Skulls served the same purpose. Many ancient cultures from Celts to Mayans collected skulls and incorporated them heavily into their culture and art considering them the repository of intelligence and home to the soul. Within it repose the organs of all the senses including touch (though skin spreads across the rest of the body as well). To behead a person is to sever his/her connection to Earth; to collect it is to retain some of their essence. To preserve the skull of one’s ancestor maintains an immediate and personal souvenir, which acts as both a mnemonic device and a means of communication with the dead. Read more about skulls on Magdalene A.D.’s Facebook page.
The skull has long been a symbol of death, but in more ancient times it also stood for rebirth. After all, bones last longer than any other part of us – sometimes for century upon century – look at our own far distant great, great, great, great, etc. grandmother Lucy! Thus, in a weird paradox bones represent both immortality and mortality. The witch Baba Yaga embodies that same ambiguity with capricious displays of ferocity and benevolence. So too, do her familiars the cock and the cat. These animals are powerful symbols in many cultures around the world – sometimes for good, sometimes for ill. Both are psychopomps – spirit guides who move between worlds carrying messages and leading souls through the veils that separate one plane from another. Out of all the tangled myth and meaning associated with these animals two things stand out for me.
The cat, a known familiar of witches, hunts in the dark, pouncing on her prey and bringing it into the light. She symbolizes the work the Crone demands of us- to hunt through our own shadows for whatever gnaws, festers and corrupts and bring it into the consciousness.
For Malays, the foot of the rooster represents a three-way cross roads; a place where destiny can change. Hecate, ancient Queen of witches, herself the crone aspect of a pre-Olympian triple Goddess (Persephone, Demeter, Hecate) was worshiped outdoors at places where three paths crossed.

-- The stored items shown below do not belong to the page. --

According to rev-vdW-DF2, the (0 1 0) facet of Pt₂CoGe₄ (C2/m, monoclinic) (8.3 Å thick) (remark: doubtful: it includes the strain energy of another functional's geometry) has a specific surface energy of 1.49 J m⁻².
According to HSE06, the (0 1 0) facet of NiIrY₂ (P2₁/m, monoclinic) (6.1 Å thick) has a density of states N(E) averaged over approximately EF ± 0.2 eV of 0.587 states/eV per atom.
According to AM05, the neutral phosphorus vacancy in Cs₂GeP₂ (Ibam, orthorhombic) (30-atom supercell) has a total spin magnetic moment of the cell of 1 μB and a largest atomic spin magnetic moment of 0.277 μB.
According to HSE06, a neutral Te-on-Se antisite (3-fold site) in Ge3SSeTe (P1) (36-atom cell) has a calculated largest Eg near the Fermi energy of 0.610 eV and a calculated HOMO-LUMO energy gap ΔEHL of 0.610 eV.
Simulation summary

With DFT-r2SCAN, we obtain for CaRh in Pm3̄m a formation energy per atom of -0.26 eV/atom.

With DFT-r2SCAN, we obtain for orthorhombic YFeO₃ a formation energy per atom of -2.81 eV/atom.

Calculations on Na₂LiMg(CO₃)(PO₄) in P2₁/m with r2SCAN+U yield a formation energy per atom of -2.42 eV/atom.

With DFT-r2SCAN, we obtain for Mg₂TeO₅ in Cmcm a formation energy per atom of -2.08 eV/atom.

With DFT-r2SCAN, we obtain for YMnPb2 in Pbam a formation energy per atom of -0.33 eV/atom.

With DFT-r2SCAN, we obtain for Sc₃CdN in Pm3̄m a formation energy per atom of -1.12 eV/atom.

With r2SCAN+rVV10, we obtain for CaFeB in P4/nmm a formation energy per atom of -0.14 eV/atom.

Calculations on CaMgS₂ in R3̄m with DFT-r2SCAN yield a formation energy per atom of -2.04 eV/atom.

With DFT-r2SCAN, we obtain for BaSrMgSi2O7 in P21 a formation energy per atom of -3.23 eV/atom.

In experiments on CaSiO3 (phase not stated), the formation enthalpy is -1634.9 kJ/mol (single crystal, 298 K). With DFT-r2SCAN, we obtain for CaSiO₃ in P2₁/c a formation energy per atom of -3.25 eV/atom.

With r2SCAN+U, we obtain for Zn3Ni2Mn4O12 in C2/c a formation energy per atom of -1.79 eV/atom.

When MgCN2 (R-3m) is measured, the formation enthalpy is -61 kcal/mol (298 K). With DFT-r2SCAN, we obtain for MgCN₂ in R3̄m a formation energy per atom of -0.75 eV/atom.

With DFT-r2SCAN, we obtain for CaTiAs₂ in R3̄m a formation energy per atom of -1.19 eV/atom.

Calculations on Ag₂SnSe₂S in Cmc2₁ with DFT-r2SCAN yield a formation energy per atom of -0.29 eV/atom.

With DFT-r2SCAN, we obtain for Cr₉FeB₆ in I4/m a formation energy per atom of -0.28 eV/atom.

Calculations on RaCaFe₄O₇ in Cc with r2SCAN+U yield a formation energy per atom of -2.09 eV/atom.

LaMn4Al8 (#139), (110) facet, terminated by LaMn2 over 2 Al by r2SCAN → work function 3.30 eV
YPd2Ga3 (#191), (10-11) facet, terminated by a half layer of Ga over Pd by r2SCAN → work function 4.39 eV
LaCo6Si4 (#187), (0001) facet, terminated by Co3Si3 over LaCo3Si by r2SCAN → work function 4.65 eV
YCo5 (P6/mmm), (10-11) surface, ending in half a plane of Co over YCo2 by r2SCAN → work function 3.77 eV
MgZr2Ag (#99), (100) facet, terminated by ZrAg over MgZr by r2SCAN → work function 3.51 eV
Fe3CoAl4 (#123), (001) facet, terminated by Fe over Al, Fe, Al and Co by r2SCAN → work function 4.30 eV
Sr3YMg4 (P4/mmm), (001) surface, ending in Mg over Sr, Mg and Y by r2SCAN → work function 3.34 eV
W2Rh3Zn (#123), (100) facet, terminated by W2Zn over 3 Rh by r2SCAN → work function 4.15 eV
LaRu3Si2 (#191), (0001) facet, terminated by LaSi2 over 3 Ru by r2SCAN → work function 3.75 eV
Zr5C3N2 (#166), (10-11) facet, terminated by N over Zr, C, C, Zr and Zr by r2SCAN → work function 4.79 eV
BaSrMg2 (#225), (100) facet, terminated by BaSr over 2 Mg by r2SCAN → work function 2.55 eV
La6Co13Sn (I4/mcm), (103) surface, ending in La over Co, 2 Co, La, LaCo, Sn, LaCo, La and 3 Co by r2SCAN → work function 2.93 eV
First-principles data

| Formula | System | Theory | Remark | avg. ICOHP (Cu–Cu back bonds, intact), before modification, surface Cu binding 2 added Cl [eV] | Bond-averaged ICOHP for intact back bonds from surface Cu with 2 added Cl to neighboring Cu, after modification [eV] |
|---|---|---|---|---|---|
| Cu(100) + 7.9 Cl/nm² (adsorbed on the bare surface) | 1.01 nm² cell | r²SCAN+rVV10 | from a provisional projection | -0.91 | -0.81 |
Computed values

When the band of the Si-O stretch of O bonded to Hf and Si (mixed with the Hf-O stretch of O bonded to Hf and Si; one mode per cell) at the reacting site after the step O-H* + HfCl4 → O-HfCl3* + HCl on dried amorphous SiO2, with strained, exposed Si and 1.4 free OH per nm² (1.5 nm² cell) is calculated with PBEsol (remark: one small patch, and a learned potential made the glass; the product may have lower forms), the mean length of the stretching bonds is 1.634 Å. When the band of the Ge-C stretch of CH3 bonded to Ge (one mode per cell) at the reacting site after the step SiH3CH3(g) → SiH3* + CH3* (at neighbouring atoms of two dimers in one row (bare Ge and bare Ge)) on otherwise H-terminated Si(001)-2×1 (slab model with a cell area of 2.4 nm²) is calculated with r2SCAN+rVV10 (remark: the product may have lower forms), the mean length of the stretching bonds is 1.970 Å and the Cartesian force constant between the bond's two atoms (along the bond) is 11.4 eV/Å².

Computed values

compound & method & remark & Δ$_r$E for separately adsorbed species [eV] \\
\hline
the reaction Ti(CH3)2(Cp)* → Ti(CH3)2* + (Cp)* on Si-terminated C54-TiSi2(111) & r2SCAN+rVV10//rev-vdW-DF2 & this method puts whole depositions too far uphill; the surface itself rearranges & 0.51 \\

The number three has been considered sacred since the dawn of time and still survives in modern Christian culture as The Trinity. Hecate’s crossroads can represent the past, present and future as well as possible new directions to take in one’s life. It’s interesting that she offers a three-way choice, rather than an either/or decision. Hecate, like Baba Yaga represents choice and ambiguity.

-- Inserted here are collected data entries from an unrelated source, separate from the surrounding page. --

Simulation summary

Crystal	Space group	measured	Theory	Remark	Result
cubic ZrO2	Fm-3m	zone-centre TO phonon 354 cm⁻¹ (fluorite)	r²SCAN+D4	-	TO phonon at Γ 248 cm⁻¹
MgFe$_{2}$O$_{4}$	No. 74	-	r²SCAN+U	the highest polar mode's	TO phonon at Γ 683 cm⁻¹
rocksalt NaBr	-	zone-centre TO phonon 135 cm⁻¹ (far-infrared spectroscopy)	HSE06	-	TO phonon at Γ 126 cm⁻¹
monazite-type LaVO$_{4}$	-	-	PBE0	the highest polar mode's	TO phonon at Γ 910 cm⁻¹
zincblende GaSb	No. 216	zone-centre TO phonon 28.15 meV (polycrystal, 300 K, infrared reflectivity)	r2SCAN	-	TO phonon at Γ 223 cm⁻¹
pyrophanite (MnTiO$_{3}$)	-	-	HSE06	the highest polar mode's	TO phonon at Γ 699 cm⁻¹
geikielite (MgTiO$_{3}$)	No. 148	-	r²SCANh	the highest polar mode's	TO phonon at Γ 728 cm⁻¹
rock-salt LiCl	Fm-3m	zone-centre TO phonon 191 cm⁻¹ (infrared reflectivity oscillator fit)	HSE06	-	TO phonon at Γ 175 cm⁻¹
zincblende BN	-	zone-centre TO phonon 1056 cm⁻¹ (cubic, polycrystal, 300 K, Raman)	PBE+D3	-	TO phonon at Γ 1046 cm⁻¹
δ-TiN	-	-	LAK	-	TO phonon at Γ 523 cm⁻¹
zincblende GaAs	-	zone-centre TO phonon 269 cm⁻¹ (300 K, Raman)	HSE06+D3	-	TO phonon at Γ 280 cm⁻¹
rock-salt YbS	Fm-3m	zone-centre TO phonon 195 cm⁻¹ (300 K)	BEEF-vdW	-	TO phonon at Γ 194 cm⁻¹
gray tin (Sn)	-	zone-centre TO phonon 196 cm⁻¹ (α (diamond structure), 298 K, degenerate with LO), zone-centre LO phonon 197 cm⁻¹ (α-Sn, diamond structure, degenerate with TO)	HSE06	-	TO phonon at Γ 194 cm⁻¹; LO phonon at Γ 194 cm⁻¹
rocksalt SrO	-	zone-centre TO phonon 227 cm⁻¹	optB88-vdW	-	TO phonon at Γ 213 cm⁻¹
cubic spinel ZnGa$_{2}$O$_{4}$	-	-	PBEsol	the highest polar mode's	TO phonon at Γ 542 cm⁻¹
B1 LiBr	-	zone-centre TO phonon 170.9 cm⁻¹ (300 K)	HSE06	-	TO phonon at Γ 143 cm⁻¹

The Crone understands connection and entanglement and yet she is essentially simple, basic primitive. Her mantra is easy to understand: Change or die. She grasps the meaning of life’s most basic paradox: the one is contained in the many and the many in the one; all entities formed from the same matter, connected by the same life force, but each one singular and unique.

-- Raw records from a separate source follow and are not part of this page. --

{"compound": "Ir(111) (Fm-3m)/YMg(111) (Pm-3m) junction", "method": "r2SCAN+rVV10", "work of separation [J/m²]": 4.23, "shortest distance across [Å]": 2.72, "contact potential [eV]": 2.86}
{"compound": "SrO(100) (Fm-3m)/HfO2(010) (Pbca) junction", "method": "r2SCAN+rVV10", "work of separation [J/m²]": 1.61, "shortest distance across [Å]": 2.11, "interface dipole [eV]": -4.05}
{"compound": "Fm-3m Li2Te(111) on R-3m B6O(10-11), fit 2", "method": "r2SCAN+rVV10", "work of separation [J/m²]": 1.26, "shortest distance across [Å]": 1.80, "interface dipole [eV]": -2.26}
{"compound": "Fm-3m SrF2(110) on I4/m Ba2CaWO6(001), fit 3", "method": "r2SCAN+rVV10", "work of separation [J/m²]": 0.803, "shortest distance across [Å]": 2.18, "interface dipole [eV]": -0.474}
{"compound": "P-3m1 MgAl2C2(10-11) on F-43m CdTe(100)", "method": "r2SCAN+rVV10", "work of separation [J/m²]": 0.795, "shortest distance across [Å]": 2.31, "interface dipole [eV]": -0.982}
{"compound": "AuSn4(010) (Ccce)/MgO(100) (Fm-3m) junction", "method": "r2SCAN+rVV10", "remark": "this method failed a lab check: work of separation", "work of separation [J/m²]": 0.481}
{"compound": "Pt(111) (Fm-3m)/AlTi4N3(0001) (P63/mmc) junction", "method": "r2SCAN+rVV10", "work of separation [J/m²]": 6.49, "shortest distance across [Å]": 2.40, "contact potential [eV]": 0.871}
{"compound": "P-3m1 MgBe2N2(0001) on P43212 ZnP2(001)", "method": "r2SCAN+rVV10", "work of separation [J/m²]": 0.581, "shortest distance across [Å]": 2.16, "interface dipole [eV]": -0.767}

Simulation summary

crystal, space group, case, functional, E_surf [J m-2]
monoclinic Ge5SSe2Te2, Cm, "(010) facet, 4.0 Å thick layer", DFT-PBEsol, 0.26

Calculations on ordered CuAl0.5In0.5F4 [Immm, #71] with DFT-PBE yield a mean distance from Al to its 6 nearest neighbours of 1.851 Å.
Calculations on a (001) film of CaSi (about 10 Å thick) with DFT-PBE yield a work function of 3.40 eV.
With r²SCAN+D3(BJ), we obtain for a sheet of CdPSe3 [R-3] (1 layer) (remark: doubtful) an electron affinity of 4.00 eV.
With r²SCAN+rVV10, we obtain for PtNiSi (11-20) [P3m1, #156] (d_slab = 3.9 Å) a work function of 5.09 eV.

Calculated properties

PbGeS2 [P4/mmm, #123]
functional: HSE06
remark: doubtful: it includes the strain energy of another functional's geometry
enthalpy of formation: -0.24 eV atom⁻¹

Hf5SnSi2 [I4/mcm]
functional: PBEsol
enthalpy of formation: -0.69 eV atom⁻¹

Ni5PdCo3Fe3 [Pmm2, #25]
functional: SOGGA
remark: doubtful: it includes the strain energy of another functional's geometry
enthalpy of formation: -0.03 eV atom⁻¹

VTi3CN [Amm2, #38]
functional: PBEsol
enthalpy of formation: -1.05 eV atom⁻¹

Sc2Ru4GaIn [P4/mmm]
functional: vdW-DF2
enthalpy of formation: -0.32 eV atom⁻¹

GaHf2C [R3m, #160]
functional: PET-OMAD-S (machine-learned potential)
enthalpy of formation: -0.79 eV atom⁻¹

InPd2La2 [P4/mbm, #127]
functional: HSE06
remark: doubtful: it includes the strain energy of another functional's geometry
enthalpy of formation: -1.00 eV atom⁻¹

CoAg4 [Ibam, #72]
functional: r2SCAN-L
remark: doubtful: it includes the strain energy of another functional's geometry
enthalpy of formation: 0.27 eV atom⁻¹

Ag2CuAu2 [I4mm]
functional: r2SCAN
enthalpy of formation: -0.01 eV atom⁻¹

Sn2ZnMgO6 [R3, #146]
functional: MACE-MPA-0 (machine-learned potential)
enthalpy of formation: -1.96 eV atom⁻¹

RuTa7 [Im-3m, #229]
functional: HSE06
enthalpy of formation: -0.15 eV atom⁻¹

TaSeS [R3m, #160], ordered R3m structure with 15% unlike-atom pairs
functional: LDA
remark: doubtful: it includes the strain energy of another functional's geometry
enthalpy of formation: -1.03 eV atom⁻¹

Sn3AuPd12 [P4/mmm, #123]
functional: PBEsol
enthalpy of formation: -0.41 eV atom⁻¹

Ga2B2N3As [Imm2, #44]
functional: r2SCAN
remark: doubtful: it includes the strain energy of another functional's geometry
enthalpy of formation: -0.06 eV atom⁻¹

Au2Pd [Cmcm, #63]
functional: r2SCAN
enthalpy of formation: -0.10 eV atom⁻¹

Ni2In-type NiMnSi
functional: r2SCAN-L
remark: doubtful: it includes the strain energy of another functional's geometry
enthalpy of formation: -0.38 eV atom⁻¹

diplatinum silicide [P63/mmc, #194]
functional: LAK
remark: doubtful: it includes the strain energy of another functional's geometry
enthalpy of formation: -0.38 eV atom⁻¹
experiment: Pt2Si (I4/mmm): formation enthalpy -213 kJ/mol, or -0.737 eV/atom (298 K)

CaLaGa4 [F-43m]
functional: PBEsol+D3(BJ)
remark: doubtful: it includes the strain energy of another functional's geometry
enthalpy of formation: -0.59 eV atom⁻¹

LiYO2 [P63/mmc, #194]
functional: HSE06
enthalpy of formation: -3.01 eV atom⁻¹

Ga2AsBi [I-42d, #122]
functional: SCAN
enthalpy of formation: -0.15 eV atom⁻¹

CuEuTeF [P4/nmm, #129]
functional: SevenNet-l3i5 (machine-learned potential)
enthalpy of formation: -1.88 eV atom⁻¹

AlAuS2 [P42/m, #84]
functional: HSE06
enthalpy of formation: -0.80 eV atom⁻¹

Ni3FeBa2P8 [P-4m2, #115]
functional: SevenNet-l3i5 (machine-learned potential)
enthalpy of formation: -0.70 eV atom⁻¹

NbLi3SeTe3 [R3m, #160]
functional: MACE-MPA-0+D3(BJ) (machine-learned potential)
enthalpy of formation: -0.68 eV atom⁻¹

Computed values

Crystal, Symmetry, Method, Remark, Mixing enthalpy with respect to P-43m BeHg3Te4 and P-43m BeHg3S4 [meV per atom]
BeHg3Te2S2, "Cmm2, #35", optB88-vdW, doubtful: the cell and its end members may not have kept one structure, 21.07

DFT results

| formula | case | method | net spin on all the B atoms [electrons] | net spin on all the O atoms [electrons] | net spin on all the Si atoms [electrons] |
|---|---|---|---|---|---|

This is a lot of telling to explain what the collage intends to show! Hopefully, it’s all there. If nothing else, the feminine symbols carved into the trees, half-hidden behind their trunks, indicate the unequivocally feminine nature of this goddess and her mysteries. Or do they? As humans age their bodies change; women and men become more and more androgynous in appearance and wisdom. Individuation is about becoming more completely human. The true Crone integrates within herself both cat and rooster, feminine and masculine.